ST ENGINEERING | BUY

TARGET PRICE: $4.04

FEB 26 CLOSE: $3.44

RHB Research, Feb 26

ST Engineering (STE) reported 4Q17 pre-tax profit of $174 million versus our estimate of $165 million.

The better-than-expected performance was aided by strong contributions from the aerospace division and lower-than-estimated tax rate.

We expect STE's strong focus on passenger-to-freighter (P2F) conversions to continue to drive growth at its aerospace business during the forecast period.

A greater push for defence exports, higher P2F conversions and pursuing Smart City-related contracts in and outside of Singapore will remain key drivers for growth in the near term.

Its expanding focus into robotics, cyber security and potential new business areas in healthcare, along with a unified approach towards growing its businesses under the single ST Engineering brand should lay the foundation for sustained long-term growth.
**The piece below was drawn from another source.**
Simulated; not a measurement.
{"material": "amorphous SiO₂/largely crystalline HfO₂ with an oxide layer of 75% U and 25% Yb", "family": "dipole layers between amorphous silica and largely crystalline hafnia", "design": {"dopant": "U", "codopant": "Yb", "share": 25}, "added_cations_1e14_per_cm2": {"U": 5.44, "Yb": 1.81}, "method": "Learned potentials made this structure. NEP89 quenched the two films, and PET-MAD relaxed them, and then, with every mass set to 25 u, melted the middle of the stack at 5000 K, held it at 3200 K for 4.5 ps, cooled it to 1400 K in 9 ps and then to 100 K, and relaxed it. r²SCAN in VASP at 420 eV (PAW, Γ point, dipole correction) then relaxed it for up to 12 steps, towards 0.12 eV/Å. Atoms tagged 0 stayed where the potentials put them, and those tagged 2 moved as one body. A threshold shift is the vacuum step of a blank, which is the same stack with a layer of HfO₂, less this stack's. The learned potential is poor for open 4f shells, so it melted Lu in place of Yb, and only the DFT relaxation tells the two apart. There Yb is trivalent, with its 4f electrons held in the core, so their levels are left out of the gap. Our DFT code has no PAW file of Eu, Gd or Yb with 4f in the core, so VASP calculated these cells. The undoped ones are our DFT code's.", "check_against_measurements": "This method missed its check: for six elements, differences between mean shifts were 0.32 V off, where 0.25 was allowed and predicting no change gives 0.44. That supports a large change's direction, and not its size. The other quantities are unchecked. No measured shift was compared for U. No measured shift was compared for Yb.", "limits": "There is no silicon channel, gate metal or fixed charge, and the layer was put at the interface by hand. The potentials have no explicit long-range electrostatics. PET-MAD's energies favour large dipoles more than r²SCAN's do, so it probably exaggerates differences between layers. The slab's free faces can set its gap. The melt's height is fixed by an assumed volume for each oxide, which the added thickness mostly repeats.", "note": "This is one small glass. Its step scatters from glass to glass by 0.6 to 1.2 V, depending on the layer, so only the mean of many is a prediction. A state's shares are of its weight inside VASP's PAW spheres, and another division would give other shares.", "zero_of_the_shifts": "The blank only adds HfO₂ to HfO₂, which should shift nothing, yet its vacuum step lies 0.26 ± 0.05 V from that of the stack with no layer, for an unknown cause. So the zero of these shifts is unsure by about that much, and those from the blank were mostly more negative than the measured ones. This layer's mean shift is negative from the blank and positive from the stack with no layer, so the calculation doesn't show which way it moves a threshold.", "threshold_shift_of_all_cells_V": {"mean": -0.079, "standard_error": 0.065, "cells": 127, "mean_from_the_stack_with_no_layer": 0.186}, "r2SCAN": {"vacuum_step_hafnia_less_silica_eV": -2.054, "slab_gap_eV": 0.624, "highest_filled_state_shares": {"O": 0.97, "Si": 0.01, "Hf": 0.0, "U": 0.0, "Yb": 0.02}, "lowest_empty_state_shares": {"O": 0.02, "Si": 0.0, "Hf": 0.01, "U": 0.97, "Yb": 0.0}, "threshold_shift_V": 0.534, "largest_force_left_eV_per_angstrom": 0.126, "dopants": {"U": {"effective_coordination_number": 4.52, "oxygen_bond_angstrom": 2.011, "share_of_its_oxygens_on_Si": 0.12, "share_of_its_oxygens_on_Hf": 0.56}, "Yb": {"effective_coordination_number": 5.44, "oxygen_bond_angstrom": 2.197, "share_of_its_oxygens_on_Si": 0.46, "share_of_its_oxygens_on_Hf": 0.31}}, "Si_O_Si_bridges": 43, "oxygens_on_one_Si": 10, "O_O_bonds": 0}, "structure_from_the_learned_potentials": {"cell_angstrom": [10.5, 10.5, 30.0], "elements": "O Si O Si O O O Si O O Si Si O O Si Si O Si O Si O O O O O O Si O O Si Si O Si O O O O O O O O O Si O Si Si Si Si O O O O O O O O Si Si O O O O Si Si O O Si O O O O Si O O Hf O Hf O O O O O O O Hf Hf O Hf O O O O O O O O O O O Hf O Hf O O O Hf Hf O Hf O Hf O O O O Hf O O O O O Hf Hf Hf O Hf O Hf O O O O O Hf Hf O Hf Hf Hf O Hf O Hf O O O O O O O O O O O O O U U O Yb O O O U Yb O O O O U U O U", "tags": "10011010111001110001011000111001110010000001100101111000100010110011111012112111111111122212211122222221211122212221212122211111222121122221112211111111111111111111111111111", "positions_angstrom": [[6.335, 1.853, 12.121], [8.084, 5.656, 6.534], [2.458, 1.23, 7.731], [2.224, 0.712, 11.521], [4.361, 6.257, 9.861], [4.621, 7.228, 5.439], [2.811, 3.173, 9.662], [8.967, 0.831, 7.119], [3.482, 2.371, 15.858], [6.417, 8.576, 10.73], [4.205, 2.75, 10.42], [7.81, 8.662, 6.736], [7.625, 8.585, 8.369], [8.239, 6.758, 10.38], [0.272, 5.19, 14.135], [6.834, 9.497, 9.488], [8.011, 5.58, 8.163], [2.859, 3.557, 5.701], [8.404, 7.239, 6.207], [7.298, 7.413, 11.448], [5.014, 1.647, 7.177], [8.315, 8.066, 12.543], [8.182, 0.108, 12.678], [6.356, 9.006, 6.104], [0.539, 3.223, 7.899], [4.599, 8.04, 7.903], [7.694, 1.184, 11.578], [7.701, 4.31, 12.569], [6.112, 6.397, 11.985], [5.016, 5.669, 5.853], [3.93, 6.607, 8.329], [7.504, 0.359, 10.162], [1.248, 7.376, 9.222], [10.231, 4.212, 12.918], [9.648, 1.973, 6.17], [4.716, 5.544, 7.431], [1.27, 0.842, 10.161], [10.43, 6.488, 8.887], [6.643, 5.344, 5.769], [5.637, 10.237, 8.692], [2.336, 6.854, 8.087], [2.965, 3.714, 7.313], [6.07, 1.26, 8.324], [9.365, 4.521, 10.363], [4.647, 5.792, 11.359], [10.417, 3.417, 6.38], [4.815, 8.59, 6.373], [0.771, 0.476, 13.943], [9.85, 0.458, 8.413], [9.813, 9.606, 10.842], [6.749, 9.745, 18.96], [3.622, 1.587, 11.385], [1.684, 7.088, 10.703], [3.967, 4.629, 5.106], [7.546, 1.38, 7.677], [0.984, 8.976, 8.978], [9.234, 9.429, 12.369], [3.644, 0.997, 6.588], [3.87, 9.921, 6.158], [9.304, 4.615, 6.149], [4.739, 4.096, 11.353], [1.226, 3.705, 5.398], [9.067, 5.797, 9.407], [9.089, 3.858, 11.833], [8.76, 9.914, 6.331], [3.258, 1.998, 5.342], [0.214, 10.239, 9.598], [3.778, 8.308, 14.167], [2.514, 9.697, 11.849], [0.84, 7.053, 16.376], [6.544, 6.219, 14.988], [2.073, 2.758, 8.265], [6.453, 2.563, 14.972], [3.306, 8.913, 23.072], [4.556, 9.598, 18.839], [9.666, 4.936, 18.289], [1.554, 7.799, 23.357], [1.532, 7.748, 21.301], [0.088, 7.658, 18.749], [1.615, 2.129, 21.268], [3.327, 3.068, 19.464], [6.35, 8.908, 15.026], [5.063, 2.504, 21.223], [0.629, 6.63, 13.587], [3.316, 6.683, 20.828], [3.408, 1.377, 20.725], [3.372, 7.956, 19.274], [10.305, 10.386, 24.46], [8.554, 3.984, 24.886], [5.052, 3.983, 24.894], [0.299, 10.463, 17.024], [8.556, 1.178, 24.835], [1.557, 9.238, 24.884], [2.019, 5.644, 19.751], [5.499, 2.3, 9.516], [7.188, 4.632, 20.083], [10.304, 8.914, 23.071], [8.553, 9.236, 24.886], [5.054, 6.426, 24.836], [3.306, 5.133, 24.462], [10.302, 1.136, 22.875], [3.306, 10.383, 24.463], [1.551, 6.428, 24.829], [8.359, 2.251, 21.173], [1.55, 1.179, 24.833], [10.264, 1.243, 20.753], [6.317, 2.107, 16.845], [5.196, 7.679, 21.227], [6.805, 10.384, 24.462], [3.307, 3.664, 23.071], [8.553, 2.548, 23.36], [3.135, 0.475, 18.947], [6.8, 3.665, 23.073], [3.306, 1.137, 22.88], [5.055, 9.235, 24.889], [6.12, 3.436, 13.268], [6.799, 6.387, 22.88], [4.652, 4.566, 14.204], [6.802, 8.915, 23.07], [0.806, 10.165, 20.268], [10.304, 6.386, 22.876], [8.553, 7.799, 23.36], [6.803, 5.133, 24.464], [6.848, 6.62, 20.518], [7.806, 0.514, 16.512], [10.298, 8.499, 20.534], [5.362, 8.126, 17.411], [1.525, 3.832, 19.034], [1.557, 3.986, 24.886], [3.306, 6.387, 22.879], [5.058, 1.178, 24.838], [1.974, 0.037, 14.868], [8.556, 6.425, 24.83], [8.512, 3.335, 19.289], [5.287, 3.713, 19.541], [10.306, 3.662, 23.071], [5.054, 7.797, 23.361], [1.556, 2.548, 23.359], [10.305, 5.134, 24.459], [8.765, 10.174, 20.893], [7.016, 0.64, 20.682], [8.511, 7.538, 21.191], [5.054, 2.547, 23.363], [6.803, 1.139, 22.878], [8.666, 7.996, 16.287], [1.122, 2.413, 17.527], [3.674, 6.305, 16.03], [4.84, 5.547, 20.058], [8.885, 2.28, 11.445], [5.233, 3.721, 17.492], [2.858, 9.02, 17.147], [9.316, 1.365, 18.849], [10.368, 3.312, 20.034], [9.7, 5.282, 15.427], [10.192, 1.41, 14.796], [6.683, 2.097, 19.129], [9.174, 6.419, 17.175], [3.378, 4.281, 15.844], [2.109, 4.918, 17.411], [2.45, 0.652, 16.783], [5.193, 0.36, 17.164], [7.635, 6.925, 18.596], [1.268, 1.366, 12.683], [2.121, 7.284, 17.69], [2.037, 7.797, 12.586], [4.998, 10.459, 20.658], [8.227, 3.026, 17.198], [3.721, 6.393, 12.509], [10.489, 9.583, 13.388], [5.1, 7.126, 14.45], [9.762, 1.519, 16.822], [1.645, 4.437, 14.715], [6.841, 9.244, 16.89]]}, "structure_after_r2SCAN": {"cell_angstrom": [10.5, 10.5, 30.0], "elements": "O Si O Si O O O Si O O Si Si O O Si Si O Si O Si O O O O O O Si O O Si Si O Si O O O O O O O O O Si O Si Si Si Si O O O O O O O O Si Si O O O O Si Si O O Si O O O O Si O O Hf O Hf O O O O O O O Hf Hf O Hf O O O O O O O O O O O Hf O Hf O O O Hf Hf O Hf O Hf O O O O Hf O O O O O Hf Hf Hf O Hf O Hf O O O O O Hf Hf O Hf Hf Hf O Hf O Hf O O O O O O O O O O O O O U U O Yb O O O U Yb O O O O U U O U", "tags": "10011010111001110001011000111001110010000001100101111000100010110011111012112111111111122212211122222221211122212221212122211111222121122221112211111111111111111111111111111", "positions_angstrom": [[6.416, 1.778, 12.187], [8.084, 5.656, 6.534], [2.458, 1.23, 7.731], [2.337, 0.544, 11.48], [4.333, 6.218, 9.858], [4.621, 7.228, 5.439], [2.821, 3.128, 9.672], [8.967, 0.831, 7.119], [3.532, 1.625, 15.675], [6.357, 8.457, 10.684], [4.222, 2.679, 10.398], [7.81, 8.662, 6.736], [7.625, 8.585, 8.369], [8.228, 6.655, 10.397], [0.34, 4.766, 14.067], [6.792, 9.44, 9.486], [8.011, 5.58, 8.163], [2.859, 3.557, 5.701], [8.404, 7.239, 6.207], [7.253, 7.324, 11.422], [5.014, 1.647, 7.177], [8.289, 7.991, 12.49], [8.31, 0.049, 12.711], [6.356, 9.006, 6.104], [0.539, 3.223, 7.899], [4.599, 8.04, 7.903], [7.738, 1.082, 11.588], [7.768, 4.188, 12.478], [6.085, 6.284, 11.96], [5.016, 5.669, 5.853], [3.93, 6.607, 8.329], [7.477, 0.242, 10.219], [1.244, 7.376, 9.219], [10.304, 3.91, 12.789], [9.648, 1.973, 6.17], [4.716, 5.544, 7.431], [1.293, 0.756, 10.209], [10.43, 6.488, 8.887], [6.643, 5.344, 5.769], [5.637, 10.237, 8.692], [2.336, 6.854, 8.087], [2.965, 3.714, 7.313], [6.07, 1.26, 8.324], [9.407, 4.443, 10.278], [4.655, 5.672, 11.307], [10.417, 3.417, 6.38], [4.815, 8.59, 6.373], [0.929, 0.077, 13.825], [9.85, 0.458, 8.413], [9.757, 9.543, 10.754], [6.83, 8.908, 18.562], [3.69, 1.471, 11.334], [1.647, 7.07, 10.719], [3.967, 4.629, 5.106], [7.546, 1.38, 7.677], [0.984, 8.976, 8.978], [9.238, 9.302, 12.27], [3.644, 0.997, 6.588], [3.87, 9.921, 6.158], [9.304, 4.615, 6.149], [4.788, 4.003, 11.315], [1.226, 3.705, 5.398], [9.082, 5.761, 9.387], [9.121, 3.715, 11.703], [8.76, 9.914, 6.331], [3.258, 1.998, 5.342], [0.201, 10.225, 9.58], [3.644, 7.802, 14.399], [2.65, 9.528, 11.802], [0.861, 6.292, 16.331], [6.374, 5.39, 14.634], [2.073, 2.758, 8.265], [6.444, 2.335, 14.942], [3.451, 7.878, 22.913], [4.668, 8.666, 18.545], [9.741, 4.078, 18.209], [1.698, 6.764, 23.199], [1.695, 6.826, 21.136], [0.158, 6.741, 18.685], [1.751, 1.153, 21.09], [3.482, 2.073, 19.38], [6.405, 8.225, 14.644], [5.246, 1.424, 21.079], [0.809, 6.219, 13.649], [3.467, 5.771, 20.708], [3.547, 0.361, 20.574], [3.677, 6.91, 19.027], [10.449, 9.351, 24.302], [8.698, 2.949, 24.728], [5.197, 2.948, 24.735], [0.398, 9.68, 16.762], [8.7, 0.143, 24.676], [1.701, 8.203, 24.725], [2.19, 4.638, 19.764], [5.544, 2.282, 9.524], [7.309, 3.655, 20.038], [10.448, 7.879, 22.912], [8.698, 8.201, 24.727], [5.198, 5.391, 24.678], [3.45, 4.098, 24.304], [10.446, 0.101, 22.717], [3.451, 9.348, 24.304], [1.696, 5.393, 24.67], [8.485, 1.281, 21.019], [1.695, 0.144, 24.674], [10.379, 0.298, 20.598], [6.414, 1.466, 16.652], [5.341, 6.731, 21.107], [6.949, 9.349, 24.304], [3.451, 2.629, 22.913], [8.697, 1.513, 23.202], [3.26, -0.48, 18.79], [6.945, 2.63, 22.914], [3.45, 0.102, 22.722], [5.199, 8.2, 24.731], [6.199, 3.36, 13.288], [6.943, 5.352, 22.722], [4.354, 4.009, 14.047], [6.946, 7.88, 22.912], [0.903, 9.223, 20.102], [10.448, 5.351, 22.717], [8.697, 6.764, 23.201], [6.947, 4.098, 24.306], [6.946, 5.608, 20.504], [7.885, -0.101, 16.157], [10.404, 7.577, 20.484], [5.464, 7.377, 16.873], [1.69, 2.881, 19.008], [1.702, 2.951, 24.727], [3.45, 5.352, 22.72], [5.202, 0.142, 24.68], [2.076, -0.58, 14.692], [8.7, 5.39, 24.671], [8.635, 2.464, 19.196], [5.413, 2.746, 19.482], [10.45, 2.627, 22.912], [5.199, 6.762, 23.203], [1.7, 1.513, 23.2], [10.45, 4.099, 24.301], [8.849, 9.226, 20.674], [7.118, -0.276, 20.48], [8.64, 6.569, 21.067], [5.198, 1.512, 23.204], [6.947, 0.104, 22.72], [8.668, 7.291, 16.363], [1.304, 1.544, 17.444], [3.65, 5.56, 16.078], [4.982, 4.525, 20.135], [8.911, 2.153, 11.298], [5.271, 2.896, 17.469], [2.901, 8.18, 17.089], [9.419, 0.472, 18.679], [10.492, 2.36, 19.902], [9.673, 4.76, 15.309], [10.341, 0.935, 14.745], [6.826, 1.218, 18.95], [9.199, 5.625, 17.172], [3.352, 3.523, 15.741], [2.139, 4.094, 17.391], [2.614, -0.16, 16.634], [5.26, -0.366, 16.854], [7.656, 5.897, 18.543], [1.44, 1.139, 12.731], [2.179, 6.401, 17.622], [2.004, 7.672, 12.638], [5.154, 9.457, 20.379], [8.35, 2.249, 17.093], [3.708, 6.176, 12.507], [10.584, 9.266, 13.199], [4.938, 6.541, 14.447], [9.886, 0.768, 16.711], [1.597, 3.879, 14.723], [6.925, 8.633, 16.486]]}, "run_times": ["melt and quench of 2 cells with the learned potential PET-MAD, 64 runs (173 atoms): 2,969 to 5,810 s each on 4 vCPUs (AMD EPYC, Intel Xeon).", "r²SCAN relaxation in VASP, 127 runs (173 atoms): 1,730 to 6,597 s each on 16 vCPUs (AMD EPYC, Intel Xeon).", "HSE06 single point in VASP, 4 runs (173 atoms): 1,782 to 3,195 s each on 16 vCPUs (AMD EPYC, Intel Xeon).", "r²SCAN relaxation in VASP, with no result as it passed its time limit: 24,004 s on 16 vCPUs (Intel Xeon)."]}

Its existing order book of $13.2 billion provides revenue visibility for two years. While share price has underperformed lately, we believe continuing growth prospects from P2F conversions and proxy to Smart Nation initiatives should drive a re-rating for the stock.

Key risks include weakness in marine business, delays in order inflow and litigation costs.

Disclaimer: All analyses, recommendations and other information herein are published for general information. Readers should not rely solely on the information published and should seek independent financial advice prior to making any investment decision. The publisher accepts no liability for any loss whatsoever arising from any use of the information published herein.